Supported Log Formats — Parse Nginx, Apache, AWS, Kubernetes Logs with SQL

Look, parsing logs shouldn't feel like decoding ancient hieroglyphics. Our auto-detection engine supports 15+ common formats out of the box—plus custom regex for the weird stuff your team invented.

Why Log Format Matters

Every log file is basically a stream of unstructured text. Parsing means translating that chaos into a SQL table with proper columns, data types, and timestamps. Get the format wrong? Your status column contains garbage. Your time-series queries return nonsense. You waste hours debugging regex.

Auto-detection saves you from this hell. We scan the first 64 KB of your file, pattern-match against 15+ format signatures, and return a confidence score. If we're 95%+ confident, we auto-apply the parser. If not, you get a dropdown to choose manually.

Standard formats (Nginx, Apache, AWS S3) have been battle-tested across millions of log files. Custom formats? That's a week of your life you'll never get back—trial and error with regex until 3am. We'd rather you spend that time actually analyzing your logs.

How Auto-Detection Works

When you drop a log file into LogAnalytics, here's what happens behind the scenes:

Sample the file: We read the first 64 KB (~200-500 lines for typical logs). This is fast—even on 5GB files, sampling takes ~50ms.
Pattern matching: Each format has a regex signature. We test all 15+ signatures against your sample and count matches. Example: If 198 out of 200 lines match Nginx combined format, confidence = 99%.
Confidence scoring: We use a threshold of 80%. Below that, we show you the top 3 candidates and let you pick. Above 80%? We auto-apply.
Manual override: Always available. Click "Override Format" if auto-detection guesses wrong (happens ~6% of the time on edge cases like custom application logs).

Pro tip: If you're mixing log formats in one file (don't do this), auto-detection will pick whichever format has the most lines. Split your files first or use manual override.

Regex compilation cost: Once a format is selected, we compile the regex pattern onceand reuse it for all rows. This is why JSON logs parse 2-3× faster than regex-based formats—JSON parsing is native in JavaScript, regex requires DuckDB's RE2 engine which adds overhead.

Format Categories

Web Server Logs

The bread and butter of log analytics. Web server logs tell you who's hitting your site, which endpoints are slow, and where your 502 errors are coming from.

Nginx (Combined & Access)

The default format for the world's most popular reverse proxy. Includes request method, path, status, response time, referer, and user-agent.

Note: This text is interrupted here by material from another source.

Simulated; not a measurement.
{"subject": "Segregation of H to the Σ3 (110) twist boundary of Mo (bcc)", "series": ["Guests at the Σ3 (110) twist boundary of Mo (bcc), in which the guest changes", "H at the grain boundaries of Mo (bcc), in which the boundary changes", "H at the Σ3 (110) twist boundary of bcc metals, in which the host changes"], "method": "Plane-wave PAW r²SCAN, at a cutoff of 510 eV, with no spin–orbit coupling, zero-point energy or entropy. The periodic cell has 156 sites and one guest for every 0.84 nm² of the boundary, 9.5 Å from its images. Its size is fixed, and its second boundary, whose atoms are held, is 15.6 Å away. The learned potential PET-MAD proposed forms at the boundary from 72 starts. r²SCAN relaxed 8 of those forms, mostly the likeliest to be lowest. The perfect crystal, in a cell of 128 sites, was searched likewise. The starts had the guest both on sites and in holes, and an atom that it replaces goes to the perfect crystal. A guest beside a vacancy wasn't tried, and a large one may lie lower there. Relaxations ran to 0.015 eV/Å, looser than the program's default, on 4 k-points with a Gaussian smearing of 0.25 eV. Each energy is a single point on 23 k-points, at a smearing of 0.15 eV, with a search for lower electronic states, extrapolated to no smearing. In those the program solves a few k-points and interpolates to the rest, which isn't its default, and the search's trials take a coarser mesh. The other cells' meshes are about as dense. The other methods are such single points on r²SCAN's lowest structures, scaled to their own volume of Mo: PBEsol (480 eV, lengths × 0.9932) and RPBE (480 eV, lengths × 1.008). Neighbours are an element's atoms up to 1.25 times as far as its nearest. A segregation energy is a form's energy less that of the guest's lowest form in the perfect crystal, so a negative one means that the boundary binds it. Whether the guest would dissolve or precipitate isn't tested.", "known_errors": "In our tests on 14 cases in metals, twice the area moved the lowest segregation energy by 0.04 eV on average (6% of the mean size, and at most 0.20 eV), and the change in the work of separation by 0.05 eV on average (5% of the mean size, and at most 0.39 eV). Harder searches on other potentials found a form over 0.05 eV lower, in the bulk or at the boundary, in none of 40 random cases, and on the faces in 1 of 40.", "lab_check": "This sort missed its lab check, of segregation energies in metals. Differences between guests' enthalpies in one metal were off by 0.43 eV, or 139% of their measured size. The median of three of our higher-energy boundaries stood for a polycrystal. Ours is the lowest site's energy at 0 K, while a measurement is made hot, and averages over many sites.", "clean_boundary": {"method": "r²SCAN", "crystal": "bcc", "sigma": 3, "disorientation_deg": 60.0, "energy_J_m2": 0.673, "excess_volume_A": 0.07, "work_of_separation_J_m2": 5.39, "roomiest_hole_radius_A": 1.93, "roomiest_hole_radius_in_the_bulk_A": 1.76, "repeat_in_coincidence_cells": 1, "found_by": "A search of 2,604 trials on interatomic potentials, ranked by the learned PET-MAD, varied the grains' slide, the boundary's number of atoms and its repeat, at the crystal's composition. r²SCAN relaxed the lowest candidates, and this is the lowest of those that ended soundly, or the simplest that ties with it."}, "in_the_perfect_crystal": [{"form": "interstitial", "r²SCAN": {"nearest_site_of_the_clean_cell_A": 1.76, "guest_to_neighbours_A": {"Mo": [1.83, 1.83, 1.83, 1.83]}, "guest_Voronoi_volume_A3": 8.8, "largest_move_of_the_host_A": 0.07, "guest_Bader_charge_e": -0.56}}], "at_the_boundary": [{"form": "interstitial, on the plane", "such_places_per_nm2": 4.75, "r²SCAN": {"nearest_site_of_the_clean_cell_A": 1.88, "guest_to_neighbours_A": {"Mo": [1.95, 1.97, 1.99, 2.02, 2.04]}, "guest_Voronoi_volume_A3": 8.9, "largest_move_of_the_host_A": 0.08, "guest_Bader_charge_e": -0.49, "segregation_energy_eV": -0.56}}, {"form": "interstitial, on the plane", "such_places_per_nm2": 4.75, "r²SCAN": {"nearest_site_of_the_clean_cell_A": 1.88, "guest_to_neighbours_A": {"Mo": [1.95, 1.97, 1.99, 2.02, 2.05]}, "guest_Voronoi_volume_A3": 8.9, "largest_move_of_the_host_A": 0.07, "guest_Bader_charge_e": -0.49, "segregation_energy_eV": -0.56}}, {"form": "interstitial, 0.5 Å from the plane", "such_places_per_nm2": 4.75, "r²SCAN": {"nearest_site_of_the_clean_cell_A": 1.76, "guest_to_neighbours_A": {"Mo": [1.84, 1.85, 1.86, 1.87]}, "guest_Voronoi_volume_A3": 9.2, "largest_move_of_the_host_A": 0.08, "guest_Bader_charge_e": -0.55, "segregation_energy_eV": -0.31}}, {"form": "interstitial, 0.5 Å from the plane", "such_places_per_nm2": 4.75, "r²SCAN": {"nearest_site_of_the_clean_cell_A": 1.77, "guest_to_neighbours_A": {"Mo": [1.84, 1.85, 1.85, 1.87]}, "guest_Voronoi_volume_A3": 9.2, "largest_move_of_the_host_A": 0.09, "guest_Bader_charge_e": -0.55, "segregation_energy_eV": -0.3}}], "lowest_form": {"segregation_energy_eV": {"r²SCAN": -0.56, "PBEsol": -0.59, "RPBE": -0.52}, "agreement": "The methods agree on the sign. In r²SCAN, PBEsol and RPBE the boundary binds the guest. They span 0.07 eV, or 12% of the largest."}, "cohesion": {"method": "The cell is parted at the weakest cut that was found for the clean boundary (others may be as weak) by 13 Å of vacuum, with a dipole correction, and relaxed. The change in the work of separation is the guest's energy on the faces less that in its lowest form at the boundary (Rice and Wang's measure), so a positive one strengthens it and a negative one embrittles it. This is ideal brittle parting, with no plasticity, and it matters only as far as the guest gathers there. r²SCAN relaxed 2 of the potential's forms on the faces.", "lab_check": "This sort passed its lab check, of the sign of a guest's effect on cohesion in metals. Most of those measurements are loose, and the size of the change is unchecked.", "with_the_guest_in_its_lowest_form_on_or_just_under_either_face": {"form": "added, 1.1 Å beyond the outermost plane of a face", "r²SCAN": {"guest_to_neighbours_A": {"Mo": [1.93, 2.02, 2.02]}, "largest_move_of_the_host_A": 0.04, "guest_Bader_charge_e": -0.5, "change_in_work_function_eV": 0.01, "segregation_energy_eV": -1.39}, "change_in_work_of_separation_eV_per_guest": {"r²SCAN": -0.83, "PBEsol": -0.76, "RPBE": -0.79}, "at_this_coverage": {"r²SCAN": {"J_m2": -0.16, "percent_of_the_clean_work": -2.9}}, "agreement": "The methods agree on the sign. In r²SCAN, PBEsol and RPBE it lowers the work of separation of the boundary. They span 0.07 eV, or 8% of the largest."}, "with_the_guest_left_where_that_cut_finds_it": {"form": "added, 1.1 Å beyond the outermost plane of a face", "r²SCAN": {"guest_to_neighbours_A": {"Mo": [1.93, 2.02, 2.02]}, "largest_move_of_the_host_A": 0.04, "guest_Bader_charge_e": -0.5, "change_in_work_function_eV": 0.01, "segregation_energy_eV": -1.39}, "change_in_work_of_separation_eV_per_guest": {"r²SCAN": -0.83, "PBEsol": -0.76, "RPBE": -0.79}, "at_this_coverage": {"r²SCAN": {"J_m2": -0.16, "percent_of_the_clean_work": -2.9}}, "agreement": "The methods agree on the sign. In r²SCAN, PBEsol and RPBE it lowers the work of this parting, which isn't the easiest. They span 0.07 eV, or 8% of the largest."}}, "structure": {"about": "The lowest form at the boundary, relaxed in r²SCAN, in Å, from the guest outwards. The boundary is normal to z.", "cell": [[7.718, 5.457, 0.0], [-7.718, 5.457, 0.0], [-1.294, -1.03, 29.101]], "atoms": "H 0.00 0.00 0.00; Mo -0.88 -1.35 -1.11; Mo 0.47 -1.39 1.32; Mo 0.47 1.42 1.32; Mo -0.87 1.45 -1.10; Mo 1.73 -0.37 -1.02; Mo -2.13 -0.41 1.23; Mo 1.74 2.36 -1.01; Mo 3.01 0.50 1.29; Mo 0.44 0.54 -3.28; Mo -2.13 2.33 1.22; Mo -3.40 0.56 -1.08; Mo -0.84 0.49 3.49; Mo 1.73 -3.11 -1.01; Mo 1.74 -0.42 3.50; Mo -2.13 -0.37 -3.30; Mo 3.01 -2.24 1.29; Mo 0.44 -2.19 -3.28; Mo -2.13 -3.14 1.22; Mo -3.41 -2.18 -1.08; Mo -0.84 -2.24 3.49; Mo -0.85 -4.04 -1.08; Mo 0.45 -4.08 1.29; Mo 0.45 4.12 1.29; Mo -0.85 4.17 -1.08; Mo 4.31 0.55 -1.08; Mo 1.74 2.31 3.50; Mo -2.13 2.36 -3.29; Mo 3.01 3.23 1.29; Mo 3.01 -1.28 -3.27; Mo 0.44 3.27 -3.28; Mo 3.01 1.45 -3.28; Mo -0.84 3.22 3.49; Mo -4.70 0.50 1.29; Mo 4.31 -2.17 -1.08; Mo -2.14 -3.10 -3.30; Mo 1.74 -3.15 3.50; Mo -3.41 -1.33 3.48; Mo -3.41 1.40 3.49; Mo 4.31 -1.33 3.49; Mo 4.31 1.40 3.49; Mo -0.85 -1.28 -5.51; Mo 5.59 -0.41 1.22; Mo -0.84 1.45 -5.51; Mo 1.73 -0.37 -5.50; Mo -4.71 -1.28 -3.28; Mo 0.45 -1.33 5.71; Mo 0.44 1.40 5.71; Mo -4.71 1.45 -3.28; Mo 0.44 -4.92 -3.28; Mo -5.99 -0.38 -1.01; Mo -2.13 -0.42 5.70; Mo -0.84 -4.97 3.49; Mo 1.73 2.36 -5.50; Mo 3.02 0.49 5.71; Mo 5.59 -0.37 -3.29; Mo -3.42 0.54 -5.51; Mo -2.13 2.31 5.70; Mo 1.73 -3.10 -5.50; Mo 3.02 -2.24 5.71; Mo -3.42 -2.19 -5.50; Mo -2.13 -3.15 5.70; Mo -0.84 -4.01 -5.51; Mo -5.98 -0.42 3.50; Mo -0.84 4.18 -5.51; Mo 4.30 0.54 -5.51; Mo 0.45 -4.06 5.71; Mo 0.44 4.12 5.71; Mo 4.30 -2.19 -5.51; Mo -4.69 0.49 5.71; Mo -4.70 -2.24 5.71; Mo 0.45 0.54 -7.73; Mo 5.59 -0.42 5.71; Mo -0.85 0.48 7.94; Mo -2.13 -0.37 -7.73; Mo 0.45 -2.19 -7.73; Mo 1.73 -0.42 7.94; Mo -5.99 -0.37 -5.50; Mo -0.85 -2.25 7.94; Mo -2.13 2.36 -7.73; Mo 3.01 -1.28 -7.73; Mo 0.45 3.27 -7.73; Mo 3.01 1.45 -7.73; Mo 1.73 2.31 7.94; Mo -2.13 -3.10 -7.73; Mo -0.85 3.21 7.94; Mo 1.73 -3.15 7.94; Mo -3.41 -1.33 7.95; Mo -3.41 1.40 7.95; Mo 4.30 -1.33 7.95; Mo -4.71 -1.28 -7.73; Mo 4.30 1.40 7.95; Mo -4.71 1.45 -7.73; Mo 0.45 -4.92 -7.73; Mo -0.85 -4.97 7.94; Mo 5.59 -0.37 -7.73; Mo -5.99 -0.42 7.94; Mo -0.84 -1.28 -9.96; Mo -0.84 1.45 -9.96; Mo 1.73 -0.37 -9.97; Mo 0.44 -1.33 10.15; Mo 0.44 1.40 10.15; Mo 1.73 2.36 -9.97; Mo -2.13 -0.42 10.16; Mo -3.42 0.55 -9.96; Mo 1.73 -3.09 -9.97; Mo 3.02 0.48 10.16; Mo -2.13 2.31 10.16; Mo -3.42 -2.18 -9.96; Mo -0.84 -4.01 -9.96; Mo 3.02 -2.25 10.16; Mo -0.84 4.18 -9.96; Mo -2.13 -3.15 10.16; Mo 4.30 0.55 -9.96; Mo 0.44 -4.06 10.15; Mo 0.44 4.13 10.15; Mo 4.30 -2.18 -9.96; Mo -4.70 0.48 10.16; Mo -4.70 -2.25 10.16; Mo 5.59 -0.42 10.16; Mo -5.99 -0.37 -9.97; Mo 0.45 0.55 -12.19; Mo -2.13 -0.37 -12.17; Mo 0.45 -2.18 -12.19; Mo -0.84 0.48 12.36; Mo 1.72 -0.41 12.35; Mo -2.13 2.36 -12.17; Mo -0.84 -2.25 12.36; Mo 3.02 -1.28 -12.19; Mo 0.45 3.28 -12.19; Mo 3.02 1.45 -12.19; Mo 1.72 2.32 12.35; Mo -2.13 -3.09 -12.17; Mo -0.84 3.21 12.36; Mo 1.72 -3.14 12.35; Mo -3.42 -1.35 12.42; Mo -3.42 1.38 12.42; Mo -4.70 -1.28 -12.19; Mo -4.70 1.45 -12.19; Mo 0.45 -4.91 -12.19; Mo 4.30 -1.35 12.42; Mo 4.30 1.38 12.42; Mo -0.84 -4.98 12.36; Mo 5.59 -0.37 -12.17; Mo -6.00 -0.41 12.35; Mo -0.85 -1.29 -14.38; Mo -0.85 1.44 -14.38; Mo 1.73 -0.35 -14.45; Mo 1.73 2.38 -14.45; Mo -3.40 0.56 -14.38; Mo 1.73 -3.08 -14.45; Mo -0.85 4.17 -14.38; Mo 4.31 0.56 -14.38; Mo 4.31 -2.17 -14.38; Mo 4.31 3.29 -14.38; Mo 1.73 5.11 -14.45; Mo 6.87 1.44 -14.38"}, "run_times": ["relaxations with the learned potential PET-MAD, which propose the guest's sites, 3 runs (128 to 156 atoms): 63 to 323 s each on 16 vCPUs (AMD EPYC).", "r²SCAN relaxation, 4 runs (128 to 156 atoms): 151 to 335 s each on 8 vCPUs (AMD EPYC).", "r²SCAN single point, with a search for lower electronic states, in the DFT code, 10 runs (128 to 157 atoms): 35 to 100 s each on one H200.", "PBEsol stresses of the perfect crystal, for its lattice, in the DFT code (1 atoms): 5 s on 16 vCPUs (AMD EPYC).", "PBEsol single point, with a search for lower electronic states, in the DFT code, 6 runs (129 to 157 atoms): 26 to 43 s each on one H200.", "PBEsol single point, with a search for lower electronic states, in the DFT code (128 atoms): 269 s on 16 vCPUs (AMD EPYC).", "RPBE stresses of the perfect crystal, for its lattice, in the DFT code (1 atoms): 4 s on 16 vCPUs (AMD EPYC).", "RPBE single point, with a search for lower electronic states, in the DFT code, 6 runs (129 to 157 atoms): 21 to 48 s each on one H200.", "RPBE single point, with a search for lower electronic states, in the DFT code (128 atoms): 164 s on 16 vCPUs (AMD EPYC).", "r²SCAN relaxation, 10 runs (156 to 157 atoms): 219 to 623 s each on 16 vCPUs (AMD EPYC).", "r²SCAN relaxation, 3 runs (156 to 157 atoms): 11 to 17 s each on one H200."]}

Example: 172.16.0.1 - - [01/Jan/2024:12:00:00 +0000] "GET /api/users HTTP/1.1" 200 1234 "-" "curl/7.68"

✓ Auto-detected 98% of the time

Apache (Combined & Common)

The OG web server format. Combined log includes referer and user-agent. Common log format (CLF) is the minimal version.

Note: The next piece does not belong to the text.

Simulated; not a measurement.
{"material": "amorphous Sc₂O₃ on GaAs", "family": "amorphous insulators on silicon, germanium and other cubic channels", "design": {"channel": "GaAs", "host": "Sc", "guest": "Sc", "share": 0.3, "nitrogen": 0}, "what": "one periodic stack of amorphous Sc₂O₃ and GaAs(001), with two interfaces", "formula": "Ga48Sc54As40O93", "method": "A stack is periodic, with two abrupt interfaces on GaAs(001), and has no native oxide, interlayer, hydrogen or fixed charge. Both of the channel's faces end in Ga. The insulator has just enough extra anions to take the electrons of the faces' cut bonds. The insulator was melted and quenched between the faces by the learned potential PET-MAD, with every mass set to 25 u, under restraints that keep the channel whole, its back bonds free of anions, the anions apart and the film unpolarised. Then r²SCAN relaxed it for up to about eight steps at one k-point, with the channel's inner planes held, and lined up the two sides by the potentials at their atoms. The insulator's edges are medians over 6 cells of the glass alone, which PET-MAD quenched and r²SCAN relaxed. They are from PBE0 with 1/ε∞ of exact exchange, in one snapshot of PET-MAD's zero-point and 300 K vibrations. The channel's edges are HSE06's at r²SCAN's lattice, with the valence edge raised as spin–orbit coupling raises r²SCAN's. The code is our DFT code, but for the channel's lattice and spin–orbit shift and the glass's ε∞, which are VASP's.", "check_against_measurements": {"summary": "This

Example: 127.0.0.1 - frank [10/Oct/2000:13:55:36 -0700] "GET /apache_pb.gif HTTP/1.0" 200 2326

✓ Auto-detected 96% of the time

IIS (W3C Extended)

Windows web server format. Tab-separated values with customizable fields. Header row defines columns.

Fields: date, time, s-ip, cs-method, cs-uri-stem, cs-uri-query, s-port, cs-username, c-ip, cs(User-Agent), sc-status, sc-substatus, sc-win32-status, time-taken

✓ Auto-detected 92% of the time

Use Cases:

Flash sale traffic analysis: SELECT DATE_TRUNC('minute', timestamp), COUNT(*) FROM logs GROUP BY 1
Bot detection: WHERE user_agent LIKE '%bot%' OR user_agent LIKE '%crawler%'
CDN cache hit ratios: SELECT cache_status, COUNT(*) FROM logs GROUP BY 1

Cloud Platform Logs

Cloud providers love proprietary formats. AWS S3 access logs look nothing like GCP HTTP Load Balancer logs. We support the major ones so you don't have to write custom parsers.

AWS S3 Access Logs

Space-delimited format tracking every GET, PUT, DELETE on your S3 buckets. Great for cost analysis and security auditing.

Fields include: bucket owner, bucket, time, remote IP, requester, request ID, operation, key, HTTP status, error code, bytes sent, total time, turn-around time

CloudFront Standard Logs

Tab-separated CloudFront access logs. Includes edge location, viewer location, cache behavior, and origin response time.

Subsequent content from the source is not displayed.